Over the last few weeks, the vapor industry plaintiffs and a number of supporters have filed briefs in an appeal of a decision upholding the FDA’s Deeming Regulations. On July 21, 2017, a federal district court rejected the industry plaintiffs’ challenge, and the case is now on appeal to the U.S. Court of Appeals for the D.C. Circuit.
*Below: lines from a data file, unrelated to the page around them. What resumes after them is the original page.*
Computed values

* AuMgNNi₂ (space group P4/mmm), Cd substitutional on Mg, 1 in every 6 substituted: DFT-r2SCAN cell length a 3.813 Å, c lattice constant 4.194 Å, average bond length at the dopant site (2 nearest neighbors) 2.210 Å, lattice volume change on a per-atom basis 1.521 %
* Ca₂S₆Y₃ (space group C2/m): DFT-r2SCAN cell length a 6.830 Å, cell parameter along the b axis 11.81 Å, c lattice constant 6.916 Å
* YScCO (space group C2/m): DFT-r2SCAN cell length a 6.145 Å, cell parameter along the b axis 3.548 Å, c lattice constant 11.56 Å, calculated density 4.334 g/cm³, average nearest-neighbor distance 2.216 Å, mean Sc–neighbor distance (4 nearest neighbors) 2.213 Å
* B₂Ir₅Mg₂Zn (space group P4/mbm): DFT-r2SCAN cell length a 9.386 Å, c lattice constant 2.923 Å
* InIr₂U₂ (space group P4/mbm): DFT-PBEsol cell length a 7.598 Å, c lattice constant 3.459 Å [expt.: a = 7.596 Å (X-ray diffraction)]
* 6H-Ba₄O₉Ta₂ (space group P6₃/m), Sr substitutional on Ta, 1 in every 4 substituted: DFT-r2SCAN cell length a 6.110 Å, c lattice constant 17.21 Å, average bond length at the dopant site (3 nearest neighbors) 2.432 Å, lattice volume change on a per-atom basis 4.631 %
* CCePRu₂ (space group Cmcm): DFT-PBEsol cell length a 3.819 Å, cell parameter along the b axis 10.96 Å, c lattice constant 7.002 Å, calculated density 8.736 g/cm³, average nearest-neighbor distance 2.137 Å, mean Ce–neighbor distance (4 nearest neighbors) 2.646 Å [expt.: a = 3.89 Å (on the paper's own axes)]
* C11b Cr2Al (space group I4/mmm), Ir substituting for Al, 1 in 9: DFT-r2SCAN cell length a 2.921 Å, c lattice constant 8.680 Å, average bond length at the dopant site (14 nearest neighbors) 2.714 Å, lattice volume change on a per-atom basis -0.025 %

ScCu$_5$ (P6/mmm, no. 191) / DFT-r2SCAN / volume 13.7 Å³ per atom
Cs2CoCl4F2 (I4/mmm) / DFT-HSE06 (remark: doubtful: the cell isn't fully relaxed) / formation energy -1.60 eV per atom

Calculated properties

| compound | functional | remark | result |
|---|---|---|---|
| gas-phase reaction ZrI → Zr + I | a collision-limit estimate on CCSD(T)//PBE0-D3(BJ) | not checked against measurements; spin-orbit coupling is treated only roughly; a ground state's spin is unsure | upper limit of log10 k∞ (k∞ in s⁻¹) at 200 °C -18.6; upper limit of log10 k∞ (k∞ in s⁻¹) at 300 °C -12.9; upper limit of log10 k∞ (k∞ in s⁻¹) at 400 °C -8.8 |
| an adatom of Mg on free-standing monolayer h-BN | rev-vdW-DF2 | not checked against measurements | formation enthalpy of the neutral defect relative to hcp Mg 1.22 eV |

Task: estimate the rev-vdW-DF2 result for CH3C(C)CC(CH3)CO adsorbed on Ru(10-11) (remark: this method missed its lab check).
Answer: formation energy (against CH4(g), H2O(g) and H2(g)) 4.93 eV

Q: What does RPBE//rev-vdW-DF2 give for adsorbed cyclic CCCHCHCH on the Al3Sc(111) surface exposing both Al and Sc (remark: the same calculation in rev-vdW-DF2 missed its lab check)?
A: The formation energy (against CH4(g) and H2(g)) is 6.77 eV.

LDA+SOC gives Se-site P in trigonal PtSeTe (No. 156) (dopant: P, 25%) a density of states within about 0.4 eV of the Fermi level of 0.305 states/eV per atom.
GGA-PBEsol gives Pd-site Cd in rhombohedral PdNi (No. 166) (dopant: Cd, 25%) a density of states within about 0.4 eV of the Fermi level of 1.357 states/eV per atom, a spin polarisation near the Fermi level of -55.22 %, a net spin moment of the cell of 3.384 μB and a largest spin moment on one atom of 0.835 μB.
GGA-PBE predicts that Sc-site Zr in orthorhombic ScS (No. 71) (doped with 6.25% zirconium and biaxially strained by -0.75% in the (110) plane) has a density of states within about 0.4 eV of the Fermi level of 0.513 states/eV per atom.
rev-vdW-DF2 gives a neutral Ge self-interstitial in orthorhombic Si₂CGe (No. 25) (32-site supercell) a density of states within about 0.4 eV of the Fermi level of 0.153 states/eV per atom.
r2SCAN meta-GGA gives a neutral Se vacancy defect in monoclinic Cu₃Se₂ (No. 8) (30-site supercell) (remark: doubtful) a density of states within about 0.4 eV of the Fermi level of 0.436 states/eV per atom.
GGA-PBEsol gives Co2Al3 (C2/m) a density of states within about 0.4 eV of the Fermi level of 0.543 states/eV per atom.
GGA-PBEsol gives Li-site Mg in hexagonal Li₂CuP (No. 194) (sublattice concentration 1/16) a density of states within about 0.4 eV of the Fermi level of 0.086 states/eV per atom.
GGA-PBE predicts that tetragonal LiMnAs (No. 129) has a density of states within about 0.4 eV of the Fermi level of 0.135 states/eV per atom and a largest spin moment on one atom of 3.733 μB. Measurements on it find an ordered moment of 3.72 μB (tetragonal, antiferromagnetic, for Mn, 1.6 K, neutron powder diffraction).
r2SCAN meta-GGA gives Pb substituting for Al (site 2 of 2) in Al3In (I4/mmm) (1 in 24) a density of states within about 0.4 eV of the Fermi level of 0.407 states/eV per atom.
GGA-PBE predicts that orthorhombic CoNi₃Si₈ (No. 65) has a density of states within about 0.4 eV of the Fermi level of 0.219 states/eV per atom.
GGA-PBE gives tetragonal SrLaCuBO₅ (No. 100) a density of states within about 0.4 eV of the Fermi level of 0.101 states/eV per atom.
rSCAN gives Li3Cd3Ag6Sn4 (Cm) a density of states within about 0.4 eV of the Fermi level of 0.230 states/eV per atom.
GGA-PBEsol predicts that Ti-site Ag in tetragonal TiNbRu₂ (No. 123) (doped with 25% silver and biaxially strained by +1% in the (001) plane) (remark: doubtful) has a density of states within about 0.4 eV of the Fermi level of 0.499 states/eV per atom.
GGA-PBE predicts that trigonal CoCu (No. 164) has a density of states within about 0.4 eV of the Fermi level of 0.766 states/eV per atom, a spin polarisation near the Fermi level of -56.30 % and a largest spin moment on one atom of 1.739 μB.
GGA-PBE gives a neutral Ni vacancy defect in rock-salt NiO (32-site supercell) (remark: doubtful) a density of states within about 0.4 eV of the Fermi level of 0.928 states/eV per atom, a net spin moment of the cell of 0.088 μB, a largest spin moment on one atom of 0.118 μB and a spin polarisation near the Fermi level of -5.46 %.
GGA-PBE gives orthorhombic Zr₄CN (No. 65) a density of states within about 0.4 eV of the Fermi level of 0.592 states/eV per atom.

DFT results

## SnSi2Ge3 (Cc), +1.5% biaxial strain in the (001) plane
HSE06@PBE results
calculated lowest direct band-gap energy E$_{dir}$: 0.698 eV

## Al$_{3}$InMg$_{2}$O$_{8}$ (Cm)
DFT-PBEsol results
calculated lowest direct band-gap energy E$_{dir}$: 3.082 eV

## defect chalcopyrite Ga$_{2}$HgSe$_{4}$, +1.5% strain along [001], no Poisson relaxation
DFT-PBEsol results
calculated lowest direct band-gap energy E$_{dir}$: 0.897 eV
expt.: unstrained Ga2HgSe4 (thiogallate, I-4): smallest direct gap 1.95 eV (300 K, optical)

## InGaS2 (R3m), +2% biaxial strain in the (0001) plane
HSE06@PBE results
calculated lowest direct band-gap energy E$_{dir}$: 1.137 eV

Computed values

| compound | space group | case | functional | remark | result |
|---|---|---|---|---|---|
| Y3N2F3 | No. 166 | neutral nitrogen-site vacancy (V_N) | DFT (r2SCAN) | - | change in net magnetic moment per vacancy 0.00 Bohr magnetons |
| TmLuO2(O2) | P2/m | - | hybrid DFT (HSE06) | 4f levels left out | computed VBM–CBM gap 5.9 eV |
| Cu3Cd2Zn2Al3Te8Se2 | No. 5 | - | DFT (r2SCAN) | - | high-frequency dielectric constant ε_∞ (r2SCAN) 8.01 |
| LiSbTe2 | No. 166 | - | r²SCAN+rVV10 | - | net spin moment 0.0 μB per atom |
| Lu2I2Cl | No. 12 | (60-1) surface | r²SCAN+rVV10 | - | surface energy per unit area 0.2 J m-2 |
| Be4TiN4 | No. 15 | - | DFT (r2SCAN) | - | formation enthalpy -1.2 eV/atom |
| RbHf2Ti2N5 | No. 166 | - | DFT (r2SCAN) | - | mean atomic volume 12 Å³ per atom |
| zinc tantalate | No. 147 | - | DFT (r2SCAN) | - | high-frequency dielectric constant ε_∞ (r2SCAN) 4.70 |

In the plaintiffs’/appellants’ brief filed on February 12, Nicopure Labs and the Right to be Smoke-Free Coalition focus on the First Amendment free speech implications of the Tobacco Control Act’s Modified Risk Tobacco Product (“MRTP”) requirements and the FDA’s ban on free samples of electronic nicotine delivery systems (“ENDS”). The brief argues that the MRTP requirement violates the First Amendment because it prohibits truthful, non-misleading statements (for example, that ENDS do not produce smoke) without the FDA’s advance permission. The brief argues that the sampling ban violates the First Amendment by prohibiting expressive activity that allows consumers to make purchasing decisions.
The plaintiffs/appellants also argue that the FDA should have implemented a different premarket review regime for ENDS. The gist of the argument is that the Premarket Tobacco Application (“PMTA”) requirement for ENDS is irrational as compared to parallel requirements for cigarettes, where many products are exempt from premarket review requirements and other products can take advantage of the less onerous substantial equivalence pathway.
On February 20, several organizations and individuals filed amicus curiae briefs supporting the plaintiffs/appellants. Troutman Sanders represented a group of public health advocates and tobacco policy authorities, led by Clive Bates, in their amicus brief. The brief argues that, in fashioning the deeming regulations, the FDA failed to consider unintended consequences, including that over-regulation of ENDS will discourage consumers from switching to less risky alternatives.
A number of other amicus curiae, including the State of Iowa (led by Attorney General Tom Miller, an advocate for reasonable ENDS regulations), NJOY (an ENDS company), the Consumer Advocates for Smoke-Free Alternatives Association (“CASAA”) (an ENDS consumer advocacy organization) and the Washington Legal Foundation, also filed supporting briefs. The focus of these briefs is on the First Amendment issues raised by the plaintiffs pertaining to the MRTP provisions and the sampling ban. The State of Iowa asserted its interest in protecting the health of Iowa smokers, and faulted the FDA’s MRTP process for preventing product suppliers from marketing their products as safer alternatives to cigarettes. The State argued that ENDS companies should presumptively be permitted to say the following on their packaging: “THIS PRODUCT IS LESS HARMFUL THAN CIGARETTES BUT NOT AS SAFE AS NOT SMOKING OR VAPING AT ALL.” CASAA’s brief discussed the importance of sampling and flavors for consumers to receive information about ENDS and to transition to vaping.